TOKYO: The dollar remained under pressure against the yen on Thursday as Japanese shares took another sharp tumble, pushing investors to unwind their dollar-hedges on the Nikkei and head for the safe-haven yen.

The greenback last bought 100.80 yen after hitting 100.56 , its lowest since May 10.

The fall came a day after it lost 1.2 percent as U.S. Treasury yields toppled from a 13-month high as investors wavered over whether the U.S. Federal Reserve will wind down its monthly bond buying.

Trading of the dollar-yen in U.S. trading hours is dominated by investor sentiment on whether a pullback in monetary stimulus is imminent or not. But market participants in Tokyo say that volatility in the Japanese equity and debt markets have a larger impact during Asian trading hours.

"It may seem illogical (for the forex market to follow the Nikkei), but a weaker yen led to optimism for stocks before, so right now the Nikkei's retreat has initiated a fall in the dollar-yen too," said Masashi Murata, senior currency strategist at Brown Brothers Harriman in Tokyo.

On Thursday, the dollar-yen held steady even as the Nikkei dropped 3.5 percent by mid-afternoon thanks to dollar bids from importers and pension funds.

"My guess is that the trust banks need to buy dollars right now. The pension funds that were buying until the end of March have come back again and are trying to do a kind of price-keeping operation," said a trader at a major Japanese bank.

However, it could not stay immune to the Japanese benchmark's slide to 5.2 percent by the close that took it further away from a 5-1/2 week high hit on May 23.

Volatility in the bond market has also thrown a spanner in the works for Bank of Japan Governor Haruhiko Kuroda, who said the audacious easing scheme he launched on April 4 was aimed at pushing down rates across the yield curve.

Instead, concerns about decreasing liquidity pushed the 10-year Japanese government bond yield to 1 percent last Thursday, its highest in over a year. With rising U.S. Treasury yields keeping it elevated, it hovered stubbornly at 0.900 on Thursday.

Some market participants had expected the BOJ's easing would pressure JGB yields and send Japanese investors in search of higher yields abroad. But finance ministry data on Thursday showed they sold 1.117 trillion yen ($11.1 billion) worth of foreign bonds last week, the second straight week of net selling, as they resumed repatriating overseas investments.

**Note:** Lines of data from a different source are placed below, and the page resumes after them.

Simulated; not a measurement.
{"formula": "Na3Zn2SbO6", "space_group": "C2/m", "property": "spin–orbit splittings at the band edges", "method": {"name": "r²SCAN with spin–orbit coupling", "program": "dft", "known_error": "In our tests on 11 semiconductors with no atom heavier than tellurium, r²SCAN's split-off energies were typically 5% under the measured ones (in Carrier and Wei, arXiv:cond-mat/0403409), while its gaps are usually too narrow, and its spin splittings have had only one test against measurement (Sakano et al., arXiv:1205.3005)."}, "notes": ["The bands, and so the gap, were made self-consistent with spin–orbit coupling, with no atom moved.", "The crystal has an inversion, which with time reversal keeps every level twofold, so no band's spins are split.", "Coordinates of k are in the reciprocal axes of the conventional cell.", "The remaining notes are on the crystal's structure and ground state.", "The gap in r²SCAN is typically 20 to 30% too narrow, by our tests."], "structure": {"cell": {"a": 5.364, "b": 9.272, "c": 5.64, "beta": 108.56}, "sites": [["Na", "2a", 0, 0, 0], ["Na", "4g", 0, 0.3257, 0], ["Zn", "4h", 0, 0.166, 0.5], ["Sb", "2d", 0, 0.5, 0.5], ["O", "4i", 0.2559, 0, 0.706], ["O", "8j", 0.2255, 0.343, 0.7072]], "relaxed_in": "r²SCAN", "starting_structure": "a calculated one, made by putting other elements into a structure from the Materials Project or the Crystallography Open Database and relaxing it with the learned potential PET-OMat"}, "values": {"r²SCAN_gap_without_the_coupling_eV": 2.84, "r²SCAN_gap_with_the_coupling_eV": 2.85, "valence_top_at": "near k = (0.33, 1, −0.25)", "conduction_bottom_at": "Γ", "valence_spin_splitting_meV": 0, "valence_spin_splitting_coefficient_α_eV_Å": 0, "conduction_spin_splitting_meV": 0, "conduction_spin_splitting_coefficient_α_eV_Å": 0}, "ground_state": {"method": "r²SCAN", "program": "dft", "energy_above_hull_meV_per_atom": 0, "magnetic_order": "none"}, "notes_on_the_results": {"notes": ["Without the coupling, neither edge is a threefold level that lies clear of the other bands, so no split-off energy is given."]}, "run_times": {"this_property": ["r²SCAN+SOC single point with band energies (12 atoms, 84 k-points, with a search for the band edges over many further k-points): 52 s on 16 vCPUs (Intel Xeon)."]}}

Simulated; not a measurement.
{"formula": "NaZn4P3", "space_group": "R-3m", "property": "Bader charges", "method": {"name": "r²SCAN, with Bader's analysis of the density", "program": "our DFT code", "known_error": "In our tests on over 100 crystals, our DFT code's and VASP's mean charges of an element differed by 0.01 e in the median, and by about 0.3 e at most, in perchlorates, where our DFT code's match a calculation with all the electrons."}, "notes": ["Sites are numbered by element in the order of the structure's list, and are given only where an element's atoms differ by 0.05 e or more.", "A Bader charge is not an oxidation state: in a salt it's usually smaller, and in an alloy it also counts how the atoms share the space.", "Our own script averages the atoms' charges, and gives any maximum of the density on a bond between two like atoms of a non-metal or metalloid to those atoms."], "caution": "The crystal's structure or ground state is in some doubt; see the notes after the results.", "structure": {"cell": {"a": 3.993, "c": 32.055}, "sites": [["Na", "3a", 0, 0, 0], ["Zn", "6c", 0, 0, 0.1986], ["Zn", "6c", 0, 0, 0.4062], ["P", "3b", 0, 0, 0.5], ["P", "6c", 0, 0, 0.2722]], "relaxed_in": "r²SCAN", "starting_structure": "a calculated one, made by putting other elements into a structure from the Materials Project or the Crystallography Open Database and relaxing it with the learned potential PET-OMat"}, "values": {"mean_charges_e": {"Na": 0.85, "Zn": 0.65, "P": -1.15}, "charges_of_unlike_sites_e": {"Zn1": 0.69, "Zn2": 0.61}, "mean_basin_volumes_Å3": {"Na": 9.3, "Zn": 14.5, "P": 26.8}}, "ground_state": {"method": "r²SCAN", "program": "our DFT code", "energy_above_hull_meV_per_atom": 0, "magnetic_order": "none"}, "notes_on_the_results": {"notes": ["The remaining notes are on the crystal's structure and ground state.", "Learned potentials relaxed some other structures of this formula and put them higher, and DFT didn't calculate them, so one may still be lower.", "At its size, the gap in r²SCAN is typically 20 to 40% too narrow, by our tests, and can be under half the real one."]}, "run_times": {"this_property": ["Our DFT code, r²SCAN single point with Bader charges (8 atoms, 338 k-points): 7 s on 4 vCPUs (AMD EPYC)."]}}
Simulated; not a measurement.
{"formula": "CaRuGa", "space_group": "P4/nmm", "property": "plasma frequency and Fermi velocity", "method": {"name": "r²SCAN", "program": "The DFT code and BoltzTraP2 26.3.1", "known_error": "In our tests on 28 metals, its plasma frequencies missed the measured ones by 13% in the median and were mostly too high, most of all in the magnets Fe and FeSn, at 1.7 and 2.6 times the measured."}, "notes": ["BoltzTraP2 interpolated the bands from 990 irreducible k-points. The sums over the Fermi surface are at 300 K, without spin–orbit coupling. The plasma frequency is Drude's, unscreened. All electrons are taken to have one mean free path λ, which isn't calculated. Correlations that make electrons heavier are left out."], "structure": {"origin_choice": 2, "cell": {"a": 4.498, "c": 6.352}, "sites": [["Ca", "2c", 0.25, 0.25, 0.3115], ["Ru", "2a", 0.75, 0.25, 0], ["Ga", "2c", 0.25, 0.25, 0.8359]], "relaxed_in": "r²SCAN", "starting_structure": "a calculated one from the Open Quantum Materials Database"}, "values": {"plasma_frequency_eV": 3.61, "rms_fermi_velocity_1e5_m_per_s": 4.54, "resistivity_times_mean_free_path_1e-16_ohm_m2": 17.7, "lowest_plasma_frequency_eV": 2.75, "highest_plasma_frequency_eV": 3.97, "resistivity_times_mean_free_path_along_best_axis_1e-16_ohm_m2": 14.7, "resistivity_times_mean_free_path_along_worst_axis_1e-16_ohm_m2": 29.9}, "ground_state": {"method": "r²SCAN", "program": "dft", "energy_above_hull_meV_per_atom": 2, "magnetic_order": "none"}, "notes_on_the_results": {"notes": ["The plasma frequency is 3.97 eV in the ab plane and 2.75 along c, with a root mean square of 3.61. On their own k-mesh, these sums have 0.52 states per eV and atom at the Fermi level.", "The resistivity times λ is 14.7 × 10⁻¹⁶ Ω m² in the ab plane and 29.9 along c, with a harmonic mean of 17.7."]}, "run_times": {"this_property": ["r²SCAN single point with band energies, 2 runs (6 atoms, 360 k-points): 11 s (bands at 72 k-points) and 13 s (bands at 168 k-points) on 4 vCPUs (AMD EPYC).", "r²SCAN single point with band energies, 5 runs (6 atoms, 360 k-points): from 8 s (bands at 390 k-points) to 15 s (bands at 990 k-points) on 16 vCPUs (AMD EPYC), summing to 52 s.", "BoltzTraP2, band interpolation and Boltzmann transport, 4 runs (6 atoms, 6 bands): from 3 s (390 irreducible k-points) to 10 s (990 irreducible k-points) on 4 vCPUs (AMD EPYC), summing to 21 s.", "Together these used 17 vCPU-minutes."]}}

"Kuroda plays a key role for 'Abenomics', and he has been persistently sticking with the same message since April 4. But market participants are getting frustrated and starting to distrust him - they want him to stabilise the bond market," said Murata of Brown Brothers Harriman.

On Thursday, Kuroda said the BOJ will try to stem volatility in the JGB market to push down long-term yields.